The Inefficiency of the Kingdom

July 12, 2020

 

The sower sows the good seed and some of it grows and produces an incredible yield.  Some seed struggles with growth and other seed just become food for the birds.  It is a fascinating parable with so many layers of insight about God.  Yet sometimes we overlook the most obvious part of the parable, the sower.  We get caught up in results.  We are a result-focused society.  We are all about efficiency.  In the parable we begin with the beginning, there was a sower who went out to sow.  There is freedom of this action.  There is a throwing of seed that flies all over the place.  It is not planted in rows.  It is not just thrown in a single environment.  The seed is thrown all over the place and it lands where it will.  If we just take a moment to begin our reflection there, this tells us a lot about God.  He is not about efficiency.

On my first trip to Africa, I had to confront my own ignorance of the power and priority we place on efficiency.  When I was in Kenya, I went to a bank to exchange money.  At the bank I encountered an experience to which I was not accustomed.  I got there early in the morning.  I was the first in line before the doors opened.  I went to the foreign exchange line and waited.  It seemed like a long time before the teller asked what I needed.  I explained I wanted to cash some traveler’s checks into the local currency.  She asked for my passport and then had me sign a paper.  She then took the checks and went to talk to her supervisor.  Now in Kenya, like many African countries, conversation is a sign of respect.  Looking at the clock and getting the transaction completed is not as important.  So as the teller went to three desks and conversations ensued, I waited.  Then the teller ran into someone else she knew.  They talked.  All the while I was not only staring at my passport, but at the clock.  An hour later the transaction was complete and I went on my way.  One hour later.  I was impatient, confused as to what just happened and could not understand how anyone could run a bank like that.

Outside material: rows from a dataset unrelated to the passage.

Simulation summary

AuCu2Pt in F-43m was studied in rVV10, where its N(E) within ~0.2 eV of E_F equals 0.364 states/eV per atom and its average electron speed at the Fermi level equals 7.345 10⁵ m/s.
SnSi2 in I4/mmm (at p = 3 GPa) was studied in PBEsol, where its N(E) within ~0.2 eV of E_F equals 0.450 states/eV per atom, its average electron speed at the Fermi level equals 12.80 10⁵ m/s and its ΔH relative to Imma equals 89.06 meV atom⁻¹.
Within PBEsol, Ga2NP in P4/mmm is found to have a N(E) within ~0.2 eV of E_F of 0.392 states/eV per atom and an average electron speed at the Fermi level of 5.723 10⁵ m/s.
A freestanding sheet of ReSTe was studied in LDA, where its N(E) within ~0.2 eV of E_F equals 0.737 states/eV per atom.
Within r2SCAN, Hf2Au3Ga3 in Amm2 (uniaxial [001] strain of -2.4%) is found to have a N(E) within ~0.2 eV of E_F of 0.456 states/eV per atom.
CaTiAsBr in Pmm2 (using the CaTiAsI cell parameters) was studied in PBE (remark: doubtful), where its N(E) within ~0.2 eV of E_F equals 0.325 states/eV per atom and its spin polarization near E_F equals 96.73 %.
BaPd2CTe in P4mm (-3% biaxial strain in the (001) plane) was studied in PBEsol, where its N(E) within ~0.2 eV of E_F equals 0.452 states/eV per atom, its energy relative to the unstrained structure equals 14.12 meV atom⁻¹ and its mean in-plane stress σ_∥ (positive = tensile) equals -3.807 GPa.
C15 HfW2 (+3% [111] uniaxial strain, lateral dimensions fixed) was studied in PBE, where its N(E) within ~0.2 eV of E_F equals 0.434 states/eV per atom, its energy relative to the unstrained structure equals 17.46 meV atom⁻¹ and its σ (uniaxial, tension positive) equals 10.06 GPa.
Within PBE, Pd4Au3Ag in C2/m ((100) in-plane biaxial strain of +3%) is found to have a N(E) within ~0.2 eV of E_F of 0.606 states/eV per atom and a mean in-plane stress σ_∥ (positive = tensile) of 3.786 GPa.
Within PBE, Y2PtZn in P4/mmm (+1% biaxial strain in the (001) plane, other dimensions held) is found to have a N(E) within ~0.2 eV of E_F of 0.595 states/eV per atom, an average electron speed at the Fermi level of 4.674 10⁵ m/s, an energy relative to the unstrained structure of 2.359 meV atom⁻¹ and a mean in-plane stress σ_∥ (positive = tensile) of 1.903 GPa.
B2 YZn in Pm-3m was studied in r2SCAN, where its N(E) within ~0.2 eV of E_F equals 0.888 states/eV per atom and its average electron speed at the Fermi level equals 3.921 10⁵ m/s.
Within LDA, W2SbP2 in P63/mmc is found to have a N(E) within ~0.2 eV of E_F of 0.691 states/eV per atom.
Pb3GeSn2 in P3m1 (at p = 2 GPa) was studied in optB86b-vdW, where its N(E) within ~0.2 eV of E_F equals 0.181 states/eV per atom.
La2Co2I in P-6m2 was studied in PBE, where its N(E) within ~0.2 eV of E_F equals 0.889 states/eV per atom.
Within PBEsol, Mg3Ir in P63/mmc ((0001) in-plane biaxial strain of +4.5%) is found to have a N(E) within ~0.2 eV of E_F of 0.384 states/eV per atom, an energy relative to the unstrained structure of 41.86 meV atom⁻¹ and a mean in-plane stress σ_∥ (positive = tensile) of 7.364 GPa.
Within r2SCAN, Ag2PbSiO4 in Pmmm is found to have a N(E) within ~0.2 eV of E_F of 0.191 states/eV per atom.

When I arrived back at the rectory of the Maryknoll priests that I was staying within Nairobi, they explained how the conversations of the day are of importance.  The connectedness of listening to the conversation is more important than time.  I had so much to learn.  Efficiency and success—so often the Kingdom of God we long to see is all about that.  We sometimes look at the numbers, we do the October count in the diocese, we check to see how many hits the website gets or how many views the YouTube Mass has received.  All of this is about our sense of efficiency to see how the Kingdom is doing.

The Kingdom is truly about the sower sowing the seed.  Jesus was about love.  He would spend time at a well, He would move from place to place and He picked Peter, who denied Him, to be the rock on which the Church was to be built.  Mission trips remind me it is about the sower sowing the seed.  It really has very little to do about us.  If the Kingdom was about perfection, we would never have been invited.  We are imperfect; we are flawed from the start. Some of the most touching joy I have witnessed has been on mission trips.  On those trips I have visited places that appear to be broken and flawed, yet God reigns supreme.  This week may we take the time to think about the sower, His passion and desire to sow the seed without worrying about perfection and efficiency.  He is just about love.

The Kingdom is not about perfection——if it was, we would not be invited.  It is about the preferential option for the poor.